According to the article on core wounds, what is the aim of getting help?

PAGE EXCERPT ->

•••••

Writing Core Wounds II

Continuing on from Writing Core Wounds I.

Knowing the stories informing a core wound is key

Adults with parts still stuck in the earlier stages of development due to childhood wounds are in those areas, very much still children lacking the resources necessary to progress in helping themselves. It’s important that they be given and receive what’s needed to undo the damage incurred from never having their core needs met.

The harm done during the initial stages of human development doesn’t just disappear of it’s own accord. It’s unable to resolve itself. Therefore the consequences of wounds not adequately addressed by primary caregivers, nurturing environment and mental health professionals can and will last a lifetime if left unaddressed.

In childhood, unhealed core wounds become integrated in ways that can negatively impact the developing self’s attachment style; confidence and capacity to tolerate and process the full spectrum of emotions in a healthy and constructive manner. Core wounds are also likely to afflict individuals with a false self-perception such as underestimating their capacity, worth and resources. They can struggle with boundaries, esteem, trust and carry shame that doesn’t belong to them.

This is not their fault. Nor is this article series focused on pointing the blame at the primary caregivers who for whatever reasons didn’t or couldn’t be attentive to the child’s needs. Rather the focus here is on the effects of unresolved core wounds and what adults living a compromised life due to the negative effects of this can do to alleviate suffering.

A Way Forward

Getting help isn’t about blaming, hating, shaming or attacking others for what they did, said or didn’t do or say. Rather the aim is to receive assistance and guidance on how to move forward without the negative effects of core wounds shadowing adult life.

•••••

DATA TO EXAMINE ->
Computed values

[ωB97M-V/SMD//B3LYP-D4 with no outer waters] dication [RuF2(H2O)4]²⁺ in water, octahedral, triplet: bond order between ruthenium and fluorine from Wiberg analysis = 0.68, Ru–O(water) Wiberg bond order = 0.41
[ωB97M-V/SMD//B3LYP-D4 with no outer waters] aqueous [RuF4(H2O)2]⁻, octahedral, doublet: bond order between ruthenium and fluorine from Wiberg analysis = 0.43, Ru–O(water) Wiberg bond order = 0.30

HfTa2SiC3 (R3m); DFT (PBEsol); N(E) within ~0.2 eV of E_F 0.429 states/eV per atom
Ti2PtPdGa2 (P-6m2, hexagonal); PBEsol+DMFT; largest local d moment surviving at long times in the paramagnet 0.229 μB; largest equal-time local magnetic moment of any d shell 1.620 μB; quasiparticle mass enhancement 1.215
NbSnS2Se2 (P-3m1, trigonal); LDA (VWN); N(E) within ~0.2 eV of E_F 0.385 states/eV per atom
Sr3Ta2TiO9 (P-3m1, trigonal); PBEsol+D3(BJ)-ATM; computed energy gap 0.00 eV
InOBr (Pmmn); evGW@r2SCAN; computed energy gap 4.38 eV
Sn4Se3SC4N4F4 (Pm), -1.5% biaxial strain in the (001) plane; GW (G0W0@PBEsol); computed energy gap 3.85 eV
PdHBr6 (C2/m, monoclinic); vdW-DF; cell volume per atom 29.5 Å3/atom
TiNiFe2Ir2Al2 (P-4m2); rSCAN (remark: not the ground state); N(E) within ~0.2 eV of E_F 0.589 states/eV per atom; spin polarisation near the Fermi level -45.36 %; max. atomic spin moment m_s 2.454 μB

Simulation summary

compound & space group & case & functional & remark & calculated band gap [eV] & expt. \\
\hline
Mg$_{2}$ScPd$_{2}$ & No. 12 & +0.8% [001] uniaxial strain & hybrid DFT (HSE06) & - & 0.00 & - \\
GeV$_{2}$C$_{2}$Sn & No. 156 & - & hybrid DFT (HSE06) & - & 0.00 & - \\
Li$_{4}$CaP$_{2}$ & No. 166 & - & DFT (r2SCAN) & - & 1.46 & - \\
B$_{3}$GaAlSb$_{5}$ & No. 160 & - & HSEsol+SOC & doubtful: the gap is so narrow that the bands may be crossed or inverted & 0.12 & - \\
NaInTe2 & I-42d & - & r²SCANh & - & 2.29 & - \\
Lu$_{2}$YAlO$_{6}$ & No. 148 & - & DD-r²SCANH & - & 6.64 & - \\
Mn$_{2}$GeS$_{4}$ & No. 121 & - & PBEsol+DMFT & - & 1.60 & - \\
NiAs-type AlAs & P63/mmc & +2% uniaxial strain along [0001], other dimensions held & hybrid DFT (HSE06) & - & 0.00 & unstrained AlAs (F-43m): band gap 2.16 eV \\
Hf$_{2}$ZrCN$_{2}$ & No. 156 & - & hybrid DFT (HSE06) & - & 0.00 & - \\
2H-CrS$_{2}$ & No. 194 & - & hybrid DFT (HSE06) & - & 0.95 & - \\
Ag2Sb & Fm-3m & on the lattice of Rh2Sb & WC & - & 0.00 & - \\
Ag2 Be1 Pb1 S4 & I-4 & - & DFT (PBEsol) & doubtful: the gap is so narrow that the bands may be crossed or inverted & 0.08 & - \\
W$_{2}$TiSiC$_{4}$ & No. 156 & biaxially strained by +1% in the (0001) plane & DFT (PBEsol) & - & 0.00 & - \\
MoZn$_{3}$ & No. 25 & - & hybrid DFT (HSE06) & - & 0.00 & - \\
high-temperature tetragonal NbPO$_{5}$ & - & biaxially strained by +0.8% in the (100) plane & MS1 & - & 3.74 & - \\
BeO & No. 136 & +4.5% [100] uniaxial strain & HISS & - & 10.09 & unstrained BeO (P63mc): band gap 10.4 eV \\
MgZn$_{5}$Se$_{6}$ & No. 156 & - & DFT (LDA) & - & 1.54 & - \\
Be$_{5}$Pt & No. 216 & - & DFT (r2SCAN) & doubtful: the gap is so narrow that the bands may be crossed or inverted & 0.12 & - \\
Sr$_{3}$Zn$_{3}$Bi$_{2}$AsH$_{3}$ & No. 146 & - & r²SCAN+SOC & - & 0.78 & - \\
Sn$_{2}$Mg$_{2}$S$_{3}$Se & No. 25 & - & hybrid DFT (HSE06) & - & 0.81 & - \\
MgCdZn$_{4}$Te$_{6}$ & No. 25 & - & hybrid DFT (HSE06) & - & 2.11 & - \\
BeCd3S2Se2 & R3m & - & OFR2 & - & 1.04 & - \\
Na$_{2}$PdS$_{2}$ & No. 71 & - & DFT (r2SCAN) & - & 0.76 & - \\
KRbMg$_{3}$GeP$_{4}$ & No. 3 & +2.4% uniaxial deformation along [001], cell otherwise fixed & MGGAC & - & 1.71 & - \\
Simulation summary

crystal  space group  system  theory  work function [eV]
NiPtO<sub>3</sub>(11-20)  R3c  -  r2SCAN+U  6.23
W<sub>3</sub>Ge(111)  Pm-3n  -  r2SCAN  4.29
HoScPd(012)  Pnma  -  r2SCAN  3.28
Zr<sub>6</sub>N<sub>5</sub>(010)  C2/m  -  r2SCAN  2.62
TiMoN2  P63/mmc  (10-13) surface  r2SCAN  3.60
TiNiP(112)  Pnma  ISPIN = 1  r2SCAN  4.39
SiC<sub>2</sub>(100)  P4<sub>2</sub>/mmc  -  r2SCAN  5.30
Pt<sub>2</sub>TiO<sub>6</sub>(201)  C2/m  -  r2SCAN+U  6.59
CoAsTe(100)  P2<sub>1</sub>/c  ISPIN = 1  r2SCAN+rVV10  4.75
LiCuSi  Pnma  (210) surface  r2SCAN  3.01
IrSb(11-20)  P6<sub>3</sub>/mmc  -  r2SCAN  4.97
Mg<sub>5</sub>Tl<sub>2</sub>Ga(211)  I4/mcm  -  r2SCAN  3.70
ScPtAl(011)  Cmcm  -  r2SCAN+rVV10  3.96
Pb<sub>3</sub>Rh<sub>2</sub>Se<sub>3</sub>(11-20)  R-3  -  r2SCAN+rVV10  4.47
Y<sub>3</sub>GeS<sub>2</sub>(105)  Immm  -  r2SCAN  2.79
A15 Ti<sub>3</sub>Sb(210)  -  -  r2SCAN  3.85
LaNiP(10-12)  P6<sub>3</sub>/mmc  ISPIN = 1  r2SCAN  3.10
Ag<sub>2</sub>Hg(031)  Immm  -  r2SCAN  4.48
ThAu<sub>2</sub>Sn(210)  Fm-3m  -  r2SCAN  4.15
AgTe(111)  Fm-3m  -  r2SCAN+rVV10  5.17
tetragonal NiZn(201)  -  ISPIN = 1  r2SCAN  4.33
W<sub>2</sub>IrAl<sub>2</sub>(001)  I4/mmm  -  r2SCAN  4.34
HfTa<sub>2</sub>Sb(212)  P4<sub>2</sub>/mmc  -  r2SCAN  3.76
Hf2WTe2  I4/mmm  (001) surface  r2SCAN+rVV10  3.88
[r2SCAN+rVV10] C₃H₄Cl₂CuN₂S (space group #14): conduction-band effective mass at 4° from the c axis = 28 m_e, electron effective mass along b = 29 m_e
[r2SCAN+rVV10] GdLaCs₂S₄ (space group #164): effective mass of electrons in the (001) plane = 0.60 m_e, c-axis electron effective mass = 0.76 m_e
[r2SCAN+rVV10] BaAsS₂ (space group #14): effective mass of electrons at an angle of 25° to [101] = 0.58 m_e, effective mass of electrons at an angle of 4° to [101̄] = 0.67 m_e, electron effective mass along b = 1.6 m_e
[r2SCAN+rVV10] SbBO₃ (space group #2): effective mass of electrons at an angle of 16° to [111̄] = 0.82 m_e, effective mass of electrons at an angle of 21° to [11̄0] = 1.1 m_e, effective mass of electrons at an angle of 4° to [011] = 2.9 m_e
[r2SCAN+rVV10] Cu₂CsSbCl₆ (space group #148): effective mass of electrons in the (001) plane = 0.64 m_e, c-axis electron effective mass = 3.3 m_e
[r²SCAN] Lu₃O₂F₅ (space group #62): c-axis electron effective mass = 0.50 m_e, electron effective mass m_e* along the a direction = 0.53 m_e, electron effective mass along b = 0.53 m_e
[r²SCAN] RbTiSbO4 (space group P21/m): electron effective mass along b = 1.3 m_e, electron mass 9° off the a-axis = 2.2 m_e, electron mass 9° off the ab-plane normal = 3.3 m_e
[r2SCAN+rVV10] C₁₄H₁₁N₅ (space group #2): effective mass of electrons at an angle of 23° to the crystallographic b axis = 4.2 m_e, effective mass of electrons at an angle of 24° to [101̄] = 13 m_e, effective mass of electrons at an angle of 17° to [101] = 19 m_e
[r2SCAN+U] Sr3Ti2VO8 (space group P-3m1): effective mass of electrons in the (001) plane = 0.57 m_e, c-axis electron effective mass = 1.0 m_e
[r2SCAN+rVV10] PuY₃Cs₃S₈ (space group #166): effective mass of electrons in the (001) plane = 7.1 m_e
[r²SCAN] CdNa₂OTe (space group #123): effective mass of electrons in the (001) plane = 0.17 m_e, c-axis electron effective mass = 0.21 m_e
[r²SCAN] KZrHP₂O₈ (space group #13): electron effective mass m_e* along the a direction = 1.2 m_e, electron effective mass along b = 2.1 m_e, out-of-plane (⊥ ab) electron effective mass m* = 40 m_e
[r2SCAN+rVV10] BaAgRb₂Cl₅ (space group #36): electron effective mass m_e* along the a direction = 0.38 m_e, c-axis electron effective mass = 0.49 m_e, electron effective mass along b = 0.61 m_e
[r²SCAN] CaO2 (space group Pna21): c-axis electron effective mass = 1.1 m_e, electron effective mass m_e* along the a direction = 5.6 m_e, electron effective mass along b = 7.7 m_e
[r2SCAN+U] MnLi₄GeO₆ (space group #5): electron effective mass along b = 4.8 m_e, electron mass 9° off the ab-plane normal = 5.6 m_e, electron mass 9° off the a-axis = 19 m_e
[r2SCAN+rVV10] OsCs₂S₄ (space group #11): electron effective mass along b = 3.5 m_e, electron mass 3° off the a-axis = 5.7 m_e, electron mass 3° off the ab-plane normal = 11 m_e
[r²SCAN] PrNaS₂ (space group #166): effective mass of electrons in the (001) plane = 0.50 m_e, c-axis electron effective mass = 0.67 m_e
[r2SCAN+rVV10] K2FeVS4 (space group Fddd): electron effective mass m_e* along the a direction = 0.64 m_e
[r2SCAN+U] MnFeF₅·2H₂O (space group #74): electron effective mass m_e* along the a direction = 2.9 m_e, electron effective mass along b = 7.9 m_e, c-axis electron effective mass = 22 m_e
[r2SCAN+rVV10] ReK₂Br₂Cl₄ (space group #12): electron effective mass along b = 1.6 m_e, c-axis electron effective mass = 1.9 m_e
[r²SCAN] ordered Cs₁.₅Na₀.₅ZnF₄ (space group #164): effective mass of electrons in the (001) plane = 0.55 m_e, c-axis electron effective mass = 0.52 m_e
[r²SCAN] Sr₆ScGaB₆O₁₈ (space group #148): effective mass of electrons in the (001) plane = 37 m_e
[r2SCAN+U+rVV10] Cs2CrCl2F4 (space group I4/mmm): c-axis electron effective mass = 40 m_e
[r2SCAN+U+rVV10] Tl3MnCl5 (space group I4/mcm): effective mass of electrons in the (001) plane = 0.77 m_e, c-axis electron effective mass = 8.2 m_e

•••••

TASK ANSWER ->
The aim is to receive assistance and guidance on how to move forward without the negative effects of core wounds shadowing adult life.